Grindhouse Review: The Conjuring

The Conjuring (2013)
Directed By James Wan
Starring: Vera Farmiga, Patrick Wilson, Lili Taylor, Ron Livingston, Shanley Caswell, Hayley McFarland, Joey King, Mackenzie Foy and Kyla Deaver

Riveting, nightmarish, intense and flat-out scary are a few words that capture the emotion and atmosphere of director James Wan’s latest masterpiece of modern horror, “The Conjuring.” The film is based on a “true story” from the case files of Ed and Lorraine Warren, a married couple who specialize in the paranormal and happen to be two of the greatest paranormal investigators of our time (according to the film).

In 1971, Carolyn and Roger Perron (Taylor and Livingston) are looking for a fresh start as they move their family into a dilapidated Rhode Island farmhouse. Soon after arriving, strange things start happening around the isolated estate with escalating nightmarish terror. In desperation, Carolyn contacts the noted paranormal investigators, Ed and Lorraine Warren (Farmiga and Wilson), to examine the house. But when the Warrens discover the truth about the house’s history, they learn that the whole area is steeped in a satanic haunting. The evil spirits target not only the Perron family, but the Warrens as well. The Warrens will have to call upon all their skills and spiritual strength to defeat this spectral menace at its source as it threatens to destroy everyone involved.

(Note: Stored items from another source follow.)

Calculated properties

According to GW (G0W0 from r2SCAN), a neutral Cu interstitial in BeCu2Cl4 [I-42m] (35-atom cell) has a calculated energy of the lowest unoccupied state relative to the highest occupied state of 1.600 eV.

According to HSE06, Cs3ReO4 [Imm2] has a calculated energy of the lowest unoccupied state relative to the highest occupied state of 2.982 eV.

According to LDA, a Cd-on-Ag substitution (Cd_Ag) in AgHg2GaS4 [I-42m] (1 out of 4) has a calculated energy of the lowest unoccupied state relative to the highest occupied state of 0.000 eV.

At the rVV10 level, MoW5S3Te9 [P3] (close pair) shows a calculated energy of the lowest unoccupied state relative to the highest occupied state of 0.000 eV.

At the DD-r2SCANH level, a Mo-on-Mg substitution (Mo_Mg) in MgVO3 [Cmcm] (Mo doping level: 25%) shows a calculated energy of the lowest unoccupied state relative to the highest occupied state of 2.527 eV, a net spin magnetisation per cell of 6 Bohr magnetons and a max. atomic spin moment ms of 2.395 Bohr magnetons.

According to HSE06, a Co-on-Ru substitution (Co_Ru) in Y3RuO7 [C2221] (1 out of 4) (remark: not the ground state) has a calculated energy of the lowest unoccupied state relative to the highest occupied state of 1.687 eV, a net spin magnetisation per cell of 11 Bohr magnetons and a max. atomic spin moment ms of 1.827 Bohr magnetons.

According to HSE06, a neutral P interstitial in MgV2P2O10 [C2/m] (30-atom cell) has a calculated energy of the lowest unoccupied state relative to the highest occupied state of 0.000 eV, a net spin magnetisation per cell of 7 Bohr magnetons and a max. atomic spin moment ms of 1.965 Bohr magnetons.

According to HISS, Zn2V3O8 [C2/m] has a calculated energy of the lowest unoccupied state relative to the highest occupied state of 2.934 eV and a max. atomic spin moment ms of 0.869 Bohr magnetons.

At the rev-vdW-DF2 level, a neutral Hf-site vacancy (V_Hf) (site 5 of 5) in HfSSe [P3m1] (cell size N_atoms = 45) shows a calculated energy of the lowest unoccupied state relative to the highest occupied state of 0.194 eV.

According to PBE0, an Ag-on-Mg substitution (Ag_Mg) (site 3 of 3) in Mg5Zn3O8 [P2/m] (1 out of 10) has a calculated energy of the lowest unoccupied state relative to the highest occupied state of 1.861 eV, a net spin magnetisation per cell of 1 Bohr magnetons and a max. atomic spin moment ms of 0.464 Bohr magnetons.

At the HSE06 level, LiSn7Se8 [Fmmm] (close pair) shows a calculated energy of the lowest unoccupied state relative to the highest occupied state of 0.000 eV.

At the RS-DDH level, a neutral F-site vacancy (V_F) (site 2 of 2) in Li2PbF6 [R3] (cell size N_atoms = 36) shows a calculated energy of the lowest unoccupied state relative to the highest occupied state of 3.990 eV, a net spin magnetisation per cell of 1 Bohr magnetons and a max. atomic spin moment ms of 0.217 Bohr magnetons.

At the rev-vdW-DF2 level, an As-on-Se substitution (As_Se) (site 1 of 2) in PtSSe [C2/m] (1 out of 8) shows a calculated energy of the lowest unoccupied state relative to the highest occupied state of 0.000 eV.

At the optB86b-vdW level, a Sb-on-Ag substitution (Sb_Ag) in chalcopyrite AgAlS2 (1 out of 10) shows a calculated energy of the lowest unoccupied state relative to the highest occupied state of 0.872 eV.

According to HSE06+D3(BJ), an Al-on-Pt substitution (Al_Pt) (site 3 of 5) in Pt5S4Se5Te [P3m1] (1 out of 15) has a calculated energy of the lowest unoccupied state relative to the highest occupied state of 0.000 eV.

According to LDA, Sb substituting for P (next to 4 In) in In3Ga4P4As3 [R3m] (1 in 12) has a calculated energy of the lowest unoccupied state relative to the highest occupied state of 0.000 eV.

According to r2SCAN+D3(BJ), a P-on-Te substitution (P_Te) (site 2 of 5) in MgHg5SeTe5 [P1] (1 out of 15) has a calculated energy of the lowest unoccupied state relative to the highest occupied state of 0.000 eV.

According to HSE06, a Bi-on-Sb substitution (Bi_Sb) (next to 4 Ga) in Ga5AlAs4Sb2 [P3m1] (1 out of 8) has a calculated energy of the lowest unoccupied state relative to the highest occupied state of 0.172 eV.

At the GGA-PBEsol level, a neutral Sn vacancy (site 5 of 8) in Sn8Ge2S9Se [P1] (40-atom cell) shows a calculated energy of the lowest unoccupied state relative to the highest occupied state of 0.000 eV.

According to HISS, an Au-on-Zn substitution (Au_Zn) in ilmenite-type ZnTiO3 (1 out of 8) has a calculated energy of the lowest unoccupied state relative to the highest occupied state of 2.837 eV, a net spin magnetisation per cell of 1 Bohr magnetons and a max. atomic spin moment ms of 0.605 Bohr magnetons.

According to r2SCAN+D3(BJ)-ATM, a neutral P-on-Ge antisite (P_Ge) in Ca2GeP2 [Cmc21] (cell size N_atoms = 30) has a calculated energy of the lowest unoccupied state relative to the highest occupied state of 0.000 eV.

According to WC, Cs3CoCl5 [I4/mcm] has a calculated energy of the lowest unoccupied state relative to the highest occupied state of 0.855 eV.

At the r²SCAN level, In3Ga3Al2Sb8 [Cm] shows a calculated energy of the lowest unoccupied state relative to the highest occupied state of 0.096 eV.

According to r2SCAN+D3(BJ), a Cd-on-Ga substitution (Cd_Ga) (next to 4 Sb) in Ga7P2As2Sb3 [P1] (1 out of 14) has a calculated energy of the lowest unoccupied state relative to the highest occupied state of 0.000 eV.

According to WC, a neutral H interstitial (H_i) in In7GaSb8 [Pmm2] (cell size N_atoms = 32) has a calculated energy of the lowest unoccupied state relative to the highest occupied state of 0.000 eV.

At the HISS+SOC level, Ge substituting for Sn in stannite Cu2CdSnSe4 [I-42m] (1 in 4) shows a calculated energy of the lowest unoccupied state relative to the highest occupied state of 0.971 eV.

According to N12-SX, a C-on-N substitution (C_N) (site 3 of 3) in Ga4Al2N5P [R3] (1 out of 10) has a calculated energy of the lowest unoccupied state relative to the highest occupied state of 0.000 eV.

At the GGA-PBEsol level, YSb15 [R3m] shows a calculated energy of the lowest unoccupied state relative to the highest occupied state of 0.000 eV.

At the OFR2 level, As [P-3m1] shows a calculated energy of the lowest unoccupied state relative to the highest occupied state of 0.000 eV.

At the GGA-PBEsol level, Si substituting for Ge (site 2 of 2) in KNaAl2Ge2 [P4mm] (6.25% Si) shows a calculated energy of the lowest unoccupied state relative to the highest occupied state of 0.000 eV.

At the vdW-DF-cx level, ZrSnS3Se [C2/m] shows a calculated energy of the lowest unoccupied state relative to the highest occupied state of 0.000 eV.

According to r²SCAN, Se substituting for Te (site 4 of 5) in Hg3Zn2Te5 [Cm] (1 in 15) has a calculated energy of the lowest unoccupied state relative to the highest occupied state of 0.089 eV.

DFT results

InGa<sub>5</sub>P<sub>3</sub>SbAs<sub>2</sub> (Pm)
functional: PBE+SOC
electron effective mass: 0.06 m0

niccolite (nickel arsenide), (11-20) face, 3.6 Å thick layer
functional: DFT-PBE
nearest-neighbor distance averaged over all atoms: 2.330 angstrom
film thickness t from the outermost nuclear positions: 2.315 angstrom
min. internuclear distance: 2.330 angstrom

Ta<sub>2</sub>ZrN<sub>3</sub>(10-10) (P-62m), 4.6 Å thick layer
functional: DFT-PBE
electron work function: 4.76 eV

rutile-type silica, Ag<sub>Si</sub> defect, 1/8 substitution
functional: DFT-PBE
remark: doubtful
net spin magnetization integrated over the cell: 0.000 μ_B
maximum atom-resolved spin moment: 0.000 μ_B

LiSc(100) (P4/nmm), 6.4 Å thick layer
functional: MACE-MPA-0 (machine-learned potential)
surface energy: 0.79 J/m²

PtSeTe (P-3m1), Nb<sub>Pt</sub> defect (next to 6 Te), 1/8 substitution
functional: DFT (LDA)
remark: doubtful: it includes the strain energy of another functional's geometry
substitution energy: 1.33 eV

WGeSi (I4mm), Ga<sub>Ge</sub> defect, 1/9 substitution
functional: DFT-PBEsol
lattice constant a: 3.254 angstrom
unit-cell parameter c: 8.036 angstrom
average distance from the impurity site to the 10 nearest atoms: 2.675 angstrom
volume change per atom: 0.063 %

Cr<sub>2</sub>AsSb(100) (Pmn2<sub>1</sub>), 3.6 Å thick layer
functional: DFT-PBEsol
electronic density of states near the Fermi level (within about 0.2 eV): 0.535 states/eV per atom
degree of spin polarisation around E<sub>F</sub>: 15.68 %
maximum atom-resolved spin moment: 2.743 μ_B

gold (Au) (I4/mmm), (100) face, 5.1 Å thick layer
functional: MACE-MPA-0 (machine-learned potential)
surface energy: 0.97 J/m²
experiment: Au (fcc, Fm-3m): mean surface energy 1.4 J/m² (solid surface tension)

SrCaPBr(110) (P4/mmm), 12.3 Å thick layer
functional: SevenNet-l3i5 (machine-learned potential)
surface energy: 0.28 J/m²

Cd2Zn3S4Se (R3m), (11-20) surface, 5.9 Å film
functional: DFT (LDA)
E<sub>vac</sub> − E<sub>CBM</sub>: 4.08 eV

PbSnSSe (P3m1), (11-20) surface, 8.2 Å film
functional: DFT-r2SCAN
computed direct band gap: 1.323 eV

Mg<sub>3</sub>Zn<sub>2</sub>CdO<sub>6</sub>(10-10) (P31m), 14.9 Å thick layer
functional: SevenNet-0 (machine-learned potential)
surface energy: 1.07 J/m²

Co<sub>2</sub>GeSi(001) (P2<sub>1</sub>), 4.5 Å thick layer
functional: DFT-PBEsol
electron work function: 4.69 eV

MgZnO<sub>2</sub> (P3m1), Ag<sub>Mg</sub> defect (site 3 of 3), doped with 16.7% silver
functional: DFT-PBE
lattice constant a: 3.300 angstrom
unit-cell parameter c: 16.00 angstrom
average distance from the impurity site to the 4 nearest atoms: 2.214 angstrom
volume change per atom: 2.372 %

LaPd<sub>2</sub>Al<sub>2</sub>(100) (P4/nmm), 4.4 Å thick layer
functional: DFT-PBE
remark: doubtful: it includes the strain energy of another functional's geometry
surface energy: 1.18 J/m²

As2SeS2, sheet
functional: DFT-PBE
formation enthalpy: -0.12 eV atom⁻¹

CuAl<sub>3</sub>(010) (C2/m), 5.6 Å thick layer
functional: DFT-PBEsol
remark: doubtful: the k-mesh, or the interpolation on it, may be too coarse
electronic density of states near the Fermi level (within about 0.2 eV): 0.398 states/eV per atom

silicon carbide (SiC) (P3m1), V<sub>C</sub><sup>×</sup> defect (site 2 of 3), 24-atom supercell
functional: DFT-PBE
displacement d<sub>max</sub> of the most displaced host atom: 0.256 angstrom

SnGe<sub>2</sub>O<sub>6</sub> (C2)
functional: rSCAN
computed electronic band gap: 3.03 eV

SnBeS<sub>2</sub> (Cm), 2D sheet, N = 3 layers
functional: HSE06@PBE
remark: doubtful
IP: 6.41 eV

ZrGeSi<sub>4</sub>N<sub>8</sub> (Pm)
functional: DFT-PBEsol
crystal density: 3.894 g/cm³
nearest-neighbor distance averaged over all atoms: 1.771 angstrom
lattice constant a: 7.866 angstrom
unit cell dimension b: 3.020 angstrom
unit-cell parameter c: 7.918 angstrom
interaxial angle β in the conventional cell: 118.3 °

Mg<sub>2</sub>SnSiN<sub>4</sub> (Ama2), Si<sub>Sn</sub><sup>×</sup> defect, 32-atom supercell, referenced to the pure elements
functional: DFT-PBEsol
formation energy E<sub>f</sub>: -2.49 eV

titanium orthosilicate (TiSiO<sub>4</sub>) (P2)
functional: DFT-PBEsol
remark: doubtful
harmonic mean of the directional hole effective masses: 2.215 m0

HfPtSSe3 (Pm)
functional: r2SCAN+rVV10
remark: doubtful: the gap is so narrow that the bands may be crossed or inverted
computed direct band gap: 0.678 eV

Nb<sub>6</sub>Si<sub>2</sub>CN<sub>3</sub> (Amm2)
functional: DFT-r2SCAN
average distance from Si to its 6 nearest neighbors: 2.508 angstrom

Zn3STe2 (Cm)
functional: DFT-PBE
harmonic mean of the directional hole effective masses: 0.207 m0

TiNbSi<sub>4</sub> (F222)
functional: PET-OMat-S (machine-learned potential)
softest optical mode frequency at q = 0 (negative if unstable): 192.2 1/cm

HfZrTi<sub>2</sub>O<sub>8</sub> (C222)
functional: DFT-PBE
average distance from Zr to its 6 nearest neighbors: 2.089 angstrom

Ti<sub>2</sub>NbN<sub>3</sub> (I4/mmm), Bi<sub>Nb</sub> defect, 1/5 substitution
functional: TPSS
remark: doubtful: it includes the strain energy of another functional's geometry
substitution energy: 7.27 eV

IrPdGe2 (Pmc21), (010) surface, 18.6 Å film
functional: DFT-PBEsol
electronic density of states near the Fermi level (within about 0.2 eV): 0.216 states/eV per atom

Ge<sub>2</sub>Si (P3m1), V<sub>Ge</sub><sup>×</sup> defect (site 7 of 8), 48-atom supercell
functional: DFT (LDA)
remark: doubtful
net spin magnetization integrated over the cell: 0.002 μ_B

First of all, we’ve heard this story before. A modern family moves to an estate that happens to be a part of a demonic haunting. Upon entering the new home, one by one the family members encounter situations that project that something of the supernatural is happening within the walls.
To help mend the situation, the family contacts an expert to help get rid of the antagonist before it causes anymore harm. Although the story and characters follow this classic but redundant formality, the focal point of the film doesn’t follow the new age of horror films, but goes back to the roots of what true horror is: suspense.

As I said before in some of my previous reviews, suspense has disappeared from many modern horror films. Most of the modern films rely on extreme graphic violence, nudity, too much use of a variety of curse words and eye-candy actors that have no clue what the definition of the word “acting” really is. However, here we have a modern director who is known for his shocking graphic nature (the “Saw” franchise), upcoming stars who have the talent and the anticipation to go beyond themselves to become their characters and a familiar story that does work with the material, which was rehashed from old horror films such as “Poltergeist,” “The Amityville Horror” and one of my personal favorites, “The Exorcist.” Despite the rehash from older paranormal and demonic possession films, “The Conjuring” does deliver the scares and give you a sense of where the characters come from, creating that emotional anchor that makes you feel for them and creates tension that can cut through glass.

It’s really hard for me to pick an example that can express my love for this film and for what it stands for, but I must share the one moment that did cause a few sleepless nights after viewing the film. About 45 minutes into the film, there’s a small scene where one of the daughters wakes up in the middle of the night to discover that something is behind the door of the bedroom. After staring in fear into the shadows behind the darkened door, another one of the daughters wakes up to find her younger sister heavily breathing. She asks, “What’s wrong?” Then, in her panicked state, the one who sees the unknown entity very softly says, “There’s someone standing behind the door.”

Although this moment has been done multiple times before, it was the scenes and situations that lead up to this particular moment and the stellar performance from the actress that sold the atmosphere that something of the unknown was standing behind the door, watching the girls sleep. Witnessing that particular moment after being enthralled with the use of the Steadicam, sound, music and the masterful editing that captures perfect timing with the scares, I realized for the first time in a long time that I was actually scared of what was going to happen next.

Although you’ve seen this story and witnessed these character types before, it’s the craft of the whole production that sets the darkened tone and gives horror fans the scares that they have been missing.